Let’s say your city council unwisely decides to subsidize a shopping mall and you try to overturn it by petition. The mall developer can sue to stop your petition drive under House Bill 2595, now pending in the legislature, because it hurts the mall developers private property rights if you strip away the subsidies!
In fact, House Bill 2595 kills all petition drives if someone’s private property gain is affected. This foolish bill cuts both ways. It stops citizens from enacting their own legislation if their city government is unresponsive – as long as the city can trot out someone who claims “waaaah, I’m hurt!”
The problem is that every damned thing has that potential. This is just bad policy yet it was just unanimously passed the House Urban Affairs Committee. The bill is now in the House Calendars Committee and could go to the floor of the Texas House at any moment.
ACTION REQUEST: Click here and please call Calendars Committee NOW.
- Tell them that you oppose HB 2595. If you live in Austin, please make sure to call Rep. Eddie Rodriguez. Let Eddie know that Austin City Attorney, John Steiner, spoke against this bill.
- Then click on each member’s name and you’ll be taken to their website where you can see their district. See if you know folks who live in those districts. Reach them and ask them to call in their opposition to HB 2595.

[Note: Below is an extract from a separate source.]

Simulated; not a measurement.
{"material": "amorphous SiO₂/largely crystalline HfO₂ with an oxide layer of Ra, at 3.6×10¹⁴ cations/cm²", "family": "thinner and thicker dipole layers between amorphous silica and largely crystalline hafnia", "design": {"dopant": "Ra", "codopant": null, "share": 50, "cations": 4}, "added_cations_1e14_per_cm2": {"Ra": 3.63}, "method": "Learned potentials made this structure. NEP89 quenched the two films, and PET-MAD relaxed them, and then, with every mass set to 25 u, melted the middle of the stack at 5000 K, held it at 3200 K for 4.5 ps, cooled it to 1400 K in 9 ps and then to 100 K, and relaxed it. r²SCAN at 500 eV (PAW, Γ point, dipole correction) then relaxed it for up to 12 steps, towards 0.12 eV/Å. Atoms tagged 0 stayed where the potentials put them, and those tagged 2 moved as one body. The undoped stacks' and crystalline oxides' values were calculated beforehand in the DFT code, with the same PAW files. A threshold shift is the vacuum step of a blank, which is the same stack with a layer of HfO₂, less this stack's. The blank's layer has as many cations as this one. What HSE06 adds to the blank is taken from a blank with eight. No cell was tested for whether bonds still join the silica to the hafnia.", "check_against_measurements": "At this dose the method failed its check. With La, Al and Y, mean shifts from the blank were 0.165 V off, where predicting no shift gives 0.166, though the three came out in the measured order. From the stack with no layer, which wasn't the check's zero, they were 0.05 V off. The measured values were interpolated or scaled from other doses, and the other elements and quantities are unchecked at this one. No measured shift was compared for Ra.", "limits": "There is no silicon channel, gate metal or fixed charge, and the layer was put at the interface by hand. The potentials have no explicit long-range electrostatics. PET-MAD's energies favour large dipoles more than r²SCAN's do, so it probably exaggerates differences between layers. The slab's free faces can set its gap. The melt's height is fixed by an assumed volume for each oxide, which the added thickness mostly repeats.", "note": "This is one small glass. Its step scatters from glass to glass by 0.6 to 1.2 V, depending on the layer, so only the mean of many is a prediction. A state's shares are as the DFT code divides it among the atoms, and another division would give other shares.", "zero_of_the_shifts": "The blank only adds HfO₂ to HfO₂, which should shift nothing, yet its vacuum step lies 0.21 ± 0.05 V from that of the stack with no layer, for an unknown cause. So the zero of these shifts is unsure by about that much, and those from the blank were mostly more negative than the measured ones.", "threshold_shift_of_all_cells_V": {"mean": -0.875, "standard_error": 0.082, "cells": 128, "mean_from_the_stack_with_no_layer": -0.662}, "r2SCAN": {"vacuum_step_hafnia_less_silica_eV": -0.627, "slab_gap_eV": 3.914, "highest_filled_state_shares": {"O": 0.92, "Si": 0.01, "Hf": 0.05, "Ra": 0.02}, "lowest_empty_state_shares": {"O": 0.56, "Si": 0.05, "Hf": 0.14, "Ra": 0.25}, "threshold_shift_V": -1.848, "largest_force_left_eV_per_angstrom": 0.11, "dopants": {"Ra": {"effective_coordination_number": 4.89, "oxygen_bond_angstrom": 2.75, "share_of_its_oxygens_on_Si": 0.56, "share_of_its_oxygens_on_Hf": 0.5}}, "Si_O_Si_bridges": 45, "oxygens_on_one_Si": 6, "O_O_bonds": 0}, "structure_from_the_learned_potentials": {"cell_angstrom": [10.5, 10.5, 28.0], "elements": "O O O O O O Si Si Si O O O Si O Si Si Si Si O O O O O Si O O O Si O O Si O O O Si O O O Si O O Si O O O O O Si Si O Si O O O O O Si O O Si O Si O Si Si Si O O Si O O O O Hf Hf O Hf Hf O O Hf O O O Hf O O O O O O O Hf O Hf O O O O O Hf Hf O O O Hf Hf Hf O Hf O Hf O O O Hf O Hf O O O O O Hf O O O O O Hf O O Hf O Hf O O O Hf O O Hf Hf O O Ra Ra O Ra Ra O O", "tags": "11001100000011010001100001110101101101101100000100001011100001010101011112222112122221212122212121222122211211112112121221211112221211111111221211111111", "positions_angstrom": [[0.507, 3.291, 13.771], [4.247, 0.211, 9.896], [2.245, 6.961, 5.802], [9.739, 0.756, 5.015], [2.124, 5.274, 13.001], [6.94, 10.128, 10.167], [4.377, 3.445, 6.583], [8.325, 4.834, 6.363], [2.793, 5.748, 6.73], [3.972, 4.904, 5.951], [1.731, 2.239, 8.653], [9.006, 8.667, 5.343], [5.351, 0.629, 12.748], [4.548, 9.8, 12.217], [6.05, 4.673, 8.591], [7.745, 9.833, 11.622], [5.438, 9.182, 6.419], [8.047, 7.608, 6.14], [8.058, 1.578, 6.786], [1.702, 3.415, 11.219], [3.98, 8.226, 10.135], [2.16, 9.079, 7.552], [0.265, 2.458, 6.592], [9.608, 6.411, 8.374], [4.755, 3.789, 8.143], [7.238, 4.145, 9.617], [4.249, 6.919, 13.064], [0.422, 10.203, 10.974], [3.973, 8.956, 5.744], [8.596, 4.146, 11.819], [6.451, 1.424, 6.664], [6.992, 0.452, 12.626], [4.505, 4.589, 11.933], [10.213, 9.863, 7.222], [1.7, 3.664, 12.853], [10.003, 3.367, 9.634], [1.187, 9.284, 5.145], [5.435, 6.01, 9.393], [4.606, 3.275, 12.84], [9.506, 5.06, 7.476], [9.239, 5.878, 9.875], [3.436, 5.852, 12.218], [5.422, 9.258, 8.062], [1.712, 4.614, 7.202], [3.032, 2.526, 6.469], [6.487, 8.022, 6.013], [5.645, 2.652, 5.951], [3.921, 6.727, 9.512], [9.346, 2.083, 5.926], [3.34, 6.514, 8.042], [2.411, 8.58, 6.016], [6.914, 4.845, 7.21], [7.401, 8.439, 12.276], [8.411, 7.38, 7.749], [0.305, 9.356, 9.644], [0.476, 1.274, 10.798], [0.895, 2.62, 10.042], [0.404, 7.352, 8.146], [8.251, 6.157, 5.426], [1.647, 2.975, 7.224], [6.047, 0.08, 5.86], [3.584, 9.61, 10.905], [5.942, 1.275, 8.196], [8.807, 4.284, 10.257], [10.173, 9.781, 5.601], [5.685, 10.466, 9.13], [8.738, 3.546, 5.442], [9.418, 10.024, 11.663], [0.667, 8.96, 8.166], [5.046, 2.01, 11.94], [2.998, 6.057, 10.657], [4.825, 0.746, 14.258], [3.115, 2.969, 13.494], [2.096, 4.398, 21.453], [9.093, 4.392, 21.459], [0.344, 0.256, 21.161], [0.35, 6.981, 22.554], [7.422, 7.985, 18.875], [7.879, 1.164, 18.284], [7.347, 5.507, 21.174], [9.211, 10.451, 17.248], [7.347, 0.258, 21.168], [5.599, 5.838, 22.985], [0.329, 2.978, 20.97], [3.846, 1.728, 22.554], [9.125, 9.269, 19.186], [2.094, 0.588, 22.971], [0.564, 9.378, 17.269], [5.593, 3.026, 22.938], [2.156, 9.4, 19.332], [2.104, 8.281, 22.917], [3.863, 8.23, 20.965], [0.341, 1.73, 22.553], [8.911, 0.323, 15.437], [3.854, 6.984, 22.553], [7.371, 6.634, 17.231], [9.1, 8.279, 22.931], [5.593, 6.865, 19.138], [2.1, 5.842, 22.977], [2.088, 3.028, 22.92], [5.6, 9.643, 21.449], [0.369, 7.925, 18.74], [9.096, 0.583, 22.978], [3.849, 0.258, 21.159], [5.604, 8.28, 22.929], [7.187, 2.883, 18.895], [5.877, 0.186, 17.849], [5.599, 4.392, 21.461], [3.999, 9.719, 17.417], [3.74, 2.934, 18.794], [2.142, 4.176, 19.227], [5.683, 5.525, 17.64], [5.591, 0.583, 22.976], [0.187, 1.35, 17.702], [2.19, 7.006, 18.539], [7.344, 1.73, 22.561], [5.398, 1.709, 19.053], [9.095, 9.642, 21.452], [5.545, 3.512, 14.126], [9.102, 5.836, 22.983], [3.854, 2.979, 20.972], [10.342, 6.816, 17.069], [3.851, 5.505, 21.169], [2.033, 0.242, 17.823], [7.344, 4.141, 17.321], [5.511, 4.214, 19.291], [4.352, 4.007, 16.95], [9.087, 3.026, 22.936], [7.342, 2.976, 20.976], [2.098, 9.647, 21.445], [7.26, 9.303, 17.242], [0.346, 5.504, 21.168], [3.889, 8.045, 18.746], [5.715, 9.355, 19.372], [0.491, 2.987, 18.838], [9.07, 3.885, 19.305], [6.069, 1.571, 16.387], [2.178, 1.65, 19.239], [4.563, 2.373, 15.591], [4.417, 6.935, 16.865], [0.344, 8.229, 20.968], [7.352, 6.983, 22.56], [9.054, 5.418, 17.72], [7.353, 8.228, 20.97], [0.082, 4.135, 17.235], [1.999, 5.674, 16.127], [6.837, 6.122, 11.867], [2.01, 9.778, 11.402], [8.627, 2.516, 14.261], [5.575, 8.514, 14.927], [3.164, 1.76, 16.913], [9.084, 6.695, 19.259]]}, "structure_after_r2SCAN": {"cell_angstrom": [10.5, 10.5, 28.0], "elements": "O O O O O O Si Si Si O O O Si O Si Si Si Si O O O O O Si O O O Si O O Si O O O Si O O O Si O O Si O O O O O Si Si O Si O O O O O Si O O Si O Si O Si Si Si O O Si O O O O Hf Hf O Hf Hf O O Hf O O O Hf O O O O O O O Hf O Hf O O O O O Hf Hf O O O Hf Hf Hf O Hf O Hf O O O Hf O Hf O O O O O Hf O O O O O Hf O O Hf O Hf O O O Hf O O Hf Hf O O Ra Ra O Ra Ra O O", "tags": "11001100000011010001100001110101101101101100000100001011100001010101011112222112122221212122212121222122211211112112121221211112221211111111221211111111", "positions_angstrom": [[0.53, 3.369, 13.699], [4.249, 0.199, 9.892], [2.245, 6.961, 5.802], [9.739, 0.756, 5.015], [2.333, 5.176, 13.019], [6.966, 10.135, 10.115], [4.377, 3.445, 6.583], [8.325, 4.834, 6.363], [2.793, 5.748, 6.73], [3.972, 4.904, 5.951], [1.731, 2.239, 8.653], [9.006, 8.667, 5.343], [5.422, 0.433, 12.703], [4.55, 9.661, 12.172], [6.05, 4.673, 8.591], [7.786, 9.64, 11.494], [5.438, 9.182, 6.419], [8.047, 7.608, 6.14], [8.058, 1.578, 6.786], [1.514, 3.588, 11.085], [3.902, 8.218, 10.045], [2.16, 9.079, 7.552], [0.265, 2.458, 6.592], [9.608, 6.411, 8.374], [4.755, 3.789, 8.143], [7.217, 4.097, 9.598], [4.48, 6.725, 13.061], [0.449, 10.206, 10.97], [3.973, 8.956, 5.744], [8.725, 3.889, 11.696], [6.451, 1.424, 6.664], [7.032, 0.089, 12.656], [4.637, 4.404, 11.871], [10.213, 9.863, 7.222], [1.707, 3.662, 12.732], [9.916, 3.223, 9.427], [1.187, 9.284, 5.145], [5.483, 6.023, 9.365], [4.568, 3.048, 12.748], [9.506, 5.06, 7.476], [9.266, 5.796, 9.849], [3.628, 5.703, 12.196], [5.422, 9.258, 8.062], [1.712, 4.614, 7.202], [3.032, 2.526, 6.469], [6.487, 8.022, 6.013], [5.645, 2.652, 5.951], [3.975, 6.698, 9.502], [9.346, 2.083, 5.926], [3.34, 6.514, 8.042], [2.411, 8.58, 6.016], [6.914, 4.845, 7.21], [7.536, 8.156, 11.928], [8.411, 7.38, 7.749], [0.293, 9.397, 9.621], [0.528, 1.287, 10.833], [0.824, 2.626, 9.989], [0.404, 7.352, 8.146], [8.251, 6.157, 5.426], [1.647, 2.975, 7.224], [6.047, 0.08, 5.86], [3.572, 9.568, 10.864], [5.942, 1.275, 8.196], [8.808, 4.184, 10.151], [10.173, 9.781, 5.601], [5.683, 10.465, 9.125], [8.738, 3.546, 5.442], [9.44, 10.018, 11.656], [0.667, 8.96, 8.166], [5.224, 1.824, 11.908], [3.132, 5.991, 10.675], [4.944, 0.568, 14.227], [3.027, 2.707, 13.088], [3.28, 3.96, 21.391], [10.277, 3.953, 21.397], [1.528, -0.182, 21.099], [1.533, 6.543, 22.492], [8.607, 7.566, 18.805], [8.963, 0.773, 18.033], [8.531, 5.069, 21.112], [10.386, 10.006, 17.12], [8.531, -0.18, 21.106], [6.782, 5.399, 22.923], [1.512, 2.54, 20.908], [5.029, 1.29, 22.492], [10.296, 8.846, 19.14], [3.278, 0.15, 22.909], [1.733, 8.946, 17.204], [6.776, 2.588, 22.876], [3.324, 8.963, 19.288], [3.288, 7.843, 22.855], [5.047, 7.792, 20.904], [1.524, 1.291, 22.491], [10.226, -0.058, 15.324], [5.038, 6.545, 22.491], [8.542, 6.183, 17.223], [10.283, 7.84, 22.869], [6.741, 6.462, 19.096], [3.284, 5.403, 22.915], [3.271, 2.59, 22.858], [6.783, 9.205, 21.387], [1.53, 7.478, 18.672], [10.279, 0.145, 22.917], [5.032, -0.18, 21.097], [6.788, 7.841, 22.867], [8.352, 2.471, 18.82], [7.112, -0.264, 17.672], [6.782, 3.954, 21.4], [5.096, 9.315, 17.316], [4.886, 2.528, 18.781], [3.312, 3.763, 19.194], [6.833, 5.142, 17.603], [6.774, 0.145, 22.915], [1.302, 0.881, 17.786], [3.353, 6.584, 18.487], [8.527, 1.291, 22.499], [6.561, 1.315, 18.779], [10.278, 9.204, 21.39], [5.462, 3.331, 14.082], [10.286, 5.398, 22.921], [5.037, 2.541, 20.911], [11.49, 6.389, 17.015], [5.035, 5.067, 21.107], [3.146, -0.176, 17.826], [8.468, 3.687, 17.235], [6.713, 3.796, 19.259], [5.515, 3.585, 16.976], [10.27, 2.588, 22.875], [8.525, 2.538, 20.914], [3.281, 9.209, 21.384], [8.503, 8.854, 17.156], [1.529, 5.066, 21.106], [5.038, 7.631, 18.656], [6.894, 8.97, 19.257], [1.659, 2.567, 18.788], [10.231, 3.451, 19.243], [7.009, 0.835, 15.933], [3.357, 1.216, 19.254], [5.488, 1.98, 15.628], [5.558, 6.529, 16.806], [1.527, 7.79, 20.906], [8.535, 6.545, 22.498], [10.226, 4.98, 17.656], [8.537, 7.789, 20.909], [1.277, 3.706, 17.216], [3.119, 5.208, 16.061], [7.07, 5.727, 12.287], [2.012, 9.755, 11.382], [9.144, 1.743, 13.95], [5.788, 8.382, 14.75], [4.127, 1.438, 16.916], [10.268, 6.252, 19.21]]}, "run_times": ["melt and quench of 2 cells with the learned potential PET-MAD, 64 runs (152 atoms): 1,861 to 4,522 s each on 4 vCPUs (AMD EPYC, Intel Xeon).", "r²SCAN relaxation, 128 runs (152 atoms): 225 to 1,373 s each on 16 vCPUs (AMD EPYC, Intel Xeon).", "HSE06 single point, 4 runs (152 atoms): 377 to 443 s each on 16 vCPUs (AMD EPYC)."]}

We can also use your hard earned dollars to run a campaign
to stop this attack on citizens petition rights.
See the donate button on the right? ===>
MORE GORY DETAILS, IF YOU REALLY WANT TO KNOW: The only reason we can figure that HB 2595 was introduced is that it is — purely — a retribution bill by the oil and gas lobby. They are out to do great harm to the over 100 year legacy of citizens petition rights because they’re still upset about the Denton “frack ban” passed by Denton voters –who are, by the way, largely Republicans. Even despite the passage of HB 40 last week that may well undo Denton’s frack ban.

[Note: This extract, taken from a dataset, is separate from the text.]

0.1398, 0.7747], ["O", 0.3299, 0.663, 0.9626], ["P", 0.9716, 0.6937, 0.8439], ["Lu", 0.5562, 0.8012, 0.8604], ["O", 0.6329, 0.588, 0.6972], ["P", 0.9049, 0.2755, 0.8518], ["O", 0.059, 0.1365, 0.7277], ["P", 0.0303, 0.7803, 0.7181], ["O", 0.5448, 0.4432, 0.8674], ["O", 0.3935, 0.818, 0.8363], ["O", 0.8864, 0.1393, 0.869], ["O", 0.2064, 0.3079, 0.6473], ["O", 0.9611, 0.5495, 0.7579], ["O", 0.8344, 0.3243, 0.6961], ["O", 0.8409, 0.6654, 0.6533], ["O", 0.9528, 0.7559, 0.8145], ["Lu", 0.662, 0.3493, 0.8385], ["O", 0.039, 0.661, 0.7001], ["P", 0.2802, 0.1242, 0.8231], ["O", 0.504, 0.5009, 0.9639], ["O", 0.0796, 0.6433, 0.843], ["O", 0.9294, 0.9571, 0.7658], ["O", 0.3217, 0.1389, 0.9617], ["P", 0.5383, 0.1768, 0.7424], ["O", 0.2567, 0.216, 0.7998], ["Lu", 0.7663, 0.4831, 0.6928], ["O", 0.3031, 0.3737, 0.8957], ["O", 0.1744, 0.0856, 0.8491], ["O", 0.8334, 0.1852, 0.963], ["O", 0.8176, 0.5646, 0.8525], ["O", 0.9892, 0.4688, 0.6522], ["O", 0.8519, 0.7987, 0.9261], ["Lu", 0.837, 0.215, 0.9158], ["O", 0.6784, 0.8446, 0.6531], ["Lu", 0.1783, 0.1778, 0.6846], ["Lu", 0.7523, 0.6472, 0.8895], ["O", 0.3356, 0.8608, 0.6953], ["O", 0.7655, 0.8309, 0.8693], ["O", 0.8551, 0.1487, 0.7555], ["O", 0.8623, 0.0289, 0.9206], ["O", 0.1394, 0.0214, 0.919], ["O", 0.4995, 0.9829, 0.9619], ["O", 0.3701, 0.3821, 0.6985], ["P", 0.4769, 0.5315, 0.6873], ["O", 0.819, 0.5056, 0.919], ["O", 0.3075, 0.6509, 0.6493], ["Lu", 0.9874, 0.9914, 0.8776], ["O", 0.5603, 0.0758, 0.7211], ["O", 0.0738, 0.35, 0.688], ["O", 0.2006, 0.5821, 0.738], ["Lu", 0.2042, 0.6015, 0.6906], ["O", 0.116, 0.8381, 0.7469], ["Lu", 0.4006, 0.9137, 0.7965], ["P", 0.4954, 0.9863, 0.9266], ["O", 0.8631, 0.7017, 0.7244], ["O", 0.7898, 0.9515, 0.718], ["O", 0.9966, 0.7937, 0.8713], ["O", 0.4374, 0.1835, 0.8334], ["P", 0.8446, 0.9147, 0.9431], ["O", 0.6558, 0.3353, 0.7357], ["O", 0.3468, 0.985, 0.9209], ["P", 0.9053, 0.0501, 0.7429], ["O", 0.166, 0.869, 0.962], ["O", 0.6257, 0.8108, 0.8137], ["O", 0.6927, 0.3635, 0.9648], ["O", 0.1723, 0.3403, 0.9624], ["O", 0.8335, 0.3326, 0.8746], ["P", 0.9365, 0.3259, 0.6732], ["O", 0.7344, 0.4426, 0.797], ["O", 0.476, 0.9907, 0.6509], ["O", 0.4935, 0.8645, 0.9099], ["Lu", 0.5521, 0.8773, 0.7181], ["O", 0.1971, 0.8432, 0.6499], ["P", 0.3338, 0.9511, 0.6691], ["O", 0.974, 0.9869, 0.9656], ["Lu", 0.175, 0.0615, 0.7632], ["O", 0.6381, 0.6732, 0.7689], ["O", 0.0734, 0.4416, 0.786], ["Lu", 0.8226, 0.3186, 0.7758], ["O", 0.6663, 0.356, 0.6533], ["Lu", 0.8253, 0.6513, 0.7759], ["P", 0.8266, 0.5027, 0.952], ["O", 0.5202, 0.8299, 0.7645], ["O", 0.3821, 0.1469, 0.7408], ["Lu", 0.3478, 0.505, 0.9378], ["O", 0.4875, 0.5252, 0.6521], ["O", 0.6143, 0.1328, 0.9161], ["O", 0.8607, 0.1911, 0.6522], ["O", 0.4381, 0.6465, 0.6982], ["Lu", 0.8313, 0.8283, 0.6812], ["P", 0.235, 0.0048, 0.9404], ["P", 0.4339, 0.4842, 0.8783], ["O", 0.2453, 0.9857, 0.8035], ["Lu", 0.2262, 0.5755, 0.8251], ["O", 0.832, 0.6364, 0.967], ["P", 0.1153, 0.5744, 0.7656], ["P", 0.5454, 0.7207, 0.7861], ["O", 0.8052, 0.2423, 0.8238], ["O", 0.3956, 0.5638, 0.8543], ["O", 0.0593, 0.9096, 0.6981], ["O", 0.3274, 0.0898, 0.6717], ["O", 0.5261, 0.6119, 0.9013], ["O", 0.0009, 0.0098, 0.6521]]}, "definitions": "The barrier for holes is the channel's valence edge less the insulator's, and that for electrons is the insulator's conduction edge less the channel's. By our own rule, the glass's valence edge passes over one filled level for every 20 anions, which in oxides usually puts it 0.2 to 0.7 eV under the highest, and with nitrogen can put it further. Its conduction edge passes over up to as many empty levels that are spread over fewer than ten atoms.", "run_times": ["r²SCAN and HSE06 on the channel's crystal (8 atoms): 8 s on 16 vCPUs (Intel Xeon).", "melt, quench and vibrations of the glass with PET-MAD, 6 runs (108 atoms): 1,271 to 2,222 s each on 4 vCPUs (AMD EPYC, Intel Xeon).", "r²SCAN relaxation of the glass in the DFT code, 6 runs (108 atoms): 441 to 1,152 s each on 16 vCPUs (AMD EPYC, Intel Xeon).", "levels of the glass in the DFT code, once with HSE06 and twice with dielectric-dependent PBE0, 6 runs (108 atoms): 359 to 1,493 s each on 16 vCPUs (AMD EPYC, Intel Xeon).", "melt and quench of the insulator on the channel with PET-MAD, 10 runs (276 atoms): 870 to 1,468 s each on 16 vCPUs (AMD EPYC, Intel Xeon).", "r²SCAN relaxation of the stack in the DFT code, 10 runs (372 atoms): 247 to 633 s each on 16 vCPUs (AMD EPYC, Intel Xeon)."]}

HB 2595 is a tricky little bill that says that no city can accept, certify or otherwise approve of any petition that, “would restrict the right of any person to use or access the person’s private property for economic gain.”
City of Austin Attorney, John Steiner (with whom we’ve been on opposite sides for years), to his credit, pointed out that because HB 2595 requires the city to stop petitions before a public vote, virtually guarantees that the city will be sued by someone — either the proponents or the opponents. Historically, and properly so, it is the courts that have dealt with these disputes if and when they happen after passage.

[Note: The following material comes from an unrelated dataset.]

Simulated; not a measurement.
{"formula": "C3H3N7O3", "space_group": "P-1", "property": "effective masses", "method": {"name": "r²SCAN+rVV10 without spin–orbit coupling or phonons, as the bare bands' conductivity masses, averaged over each edge's carriers at 300 K", "program": "The DFT code and BoltzTraP2 26.3.1"}, "notes": ["A carrier's mass is the harmonic mean over directions.", "The distance to the next band is the least at one k-point, among the states within 0.1 eV of the edge.", "A density-of-states mass gives the effective density of states at 300 K, and can lie under the conductivity mass where a band isn't parabolic.", "Coordinates of k are in the reciprocal axes of the conventional cell.", "The remaining notes are on the crystal's structure and ground state.", "In a crystal of molecules, the gap in r²SCAN+rVV10 was typically 35 to 45% narrower than by G₀W₀ in our tests."], "structure": {"cell": {"a": 5.087, "b": 7.568, "c": 9.216, "alpha": 99.1, "beta": 96.38, "gamma": 105.51}, "sites": [["C", "2i", 0.0511, 0.2578, 0.1832], ["C", "2i", 0.1244, 0.8, 0.0422], ["C", "2i", 0.3284, 0.8491, 0.1806], ["H", "2i", 0.2448, 0.9057, 0.2756], ["H", "2i", 0.4559, 0.2631, 0.1289], ["H", "2i", 0.4798, 0.0526, 0.8325], ["O", "2i", 0.2493, 0.1342, 0.6337], ["O", "2i", 0.311, 0.4339, 0.6873], ["O", "2i", 0.3856, 0.6771, 0.204], ["N", "2i", 0.0894, 0.7225, 0.5972], ["N", "2i", 0.1103, 0.2875, 0.3361], ["N", "2i", 0.1377, 0.2099, 0.9546], ["N", "2i", 0.1898, 0.7706, 0.9027], ["N", "2i", 0.2481, 0.2472, 0.1001], ["N", "2i", 0.2478, 0.7276, 0.5207], ["N", "2i", 0.3699, 0.2919, 0.697]], "relaxed_in": "r²SCAN+rVV10", "starting_structure": "a measured one from the Crystallography Open Database"}, "values": {"electron_mass_mₑ": 29, "electron_masses_by_direction_mₑ": {"at 26° from [111]": 20, "at 13° from [1−10]": 30, "at 19° from c": 44}, "electron_density_of_states_mass_mₑ": 19, "effective_density_of_conduction_states_at_300_K_per_cm3": 2e+21, "conduction_bottom_at": "zone-boundary point k = (0, 0, 0.5)", "distance_to_the_next_conduction_band_eV": 0.0, "hole_mass_mₑ": 4.1, "hole_masses_by_direction_mₑ": {"at 3° from [011]": 1.6, "at 14° from [01−1]": 18, "at 11° from the normal to the bc plane": 31}, "hole_density_of_states_mass_mₑ": 7.5, "effective_density_of_valence_states_at_300_K_per_cm3": 5.2e+20, "valence_top_at": "zone-boundary point k = (0.5, 0, 0)", "distance_to_the_next_valence_band_eV": 0.24}, "ground_state": {"method": "r²SCAN+rVV10", "program": "dft", "energy_above_hull_meV_per_atom": 579, "magnetic_order": "none"}, "notes_on_the_results": {"on_the_method": {"known_error": "We have no test on crystals of molecules or on bands as narrow as its electrons' and holes', whose masses depend strongly on the functional, and whose real carriers often hop as small polarons."}}, "run_times": {"this_property": ["r²SCAN+rVV10 single point with band energies, 5 runs (32 atoms, 30 k-points): from 11 s (bands at 82 k-points) to 21 s (bands at 307 k-points) on 16 vCPUs (AMD EPYC), summing to 82 s.", "BoltzTraP2, band interpolation and Boltzmann transport (32 atoms, 6 bands, 621 irreducible k-points): 6 s on 4 vCPUs (Intel Xeon).", "Together these used 22 vCPU-minutes."]}}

Two more examples of why HB 2595 is really bad for ALL citizens:
Your city council decides to use $100 million in tax dollars to support a sports stadium. Once you’ve spent enumerable hours and money getting your signatures, and then submit it to your city clerk’s office, your city council can keep it off the ballot if they believe that the property owner’s “right” to use his or her property for “economic gain” would be impeded. And, if they don’t keep it off the ballot, the property owner who feels harmed could sue the city!
Example 2: (the cake-taker)
Let’s say you want to reform eminent domain in your city to stop private entities (like a privatitized toll road vendor) from taking your property for their own economic gain. It’s a coin toss as to whose property rights trumps in this situation, eh?
Don’t let them get away with taking away our rights, as citizens, to petition and reign in our city government.
We never would have passed 10-1 without it!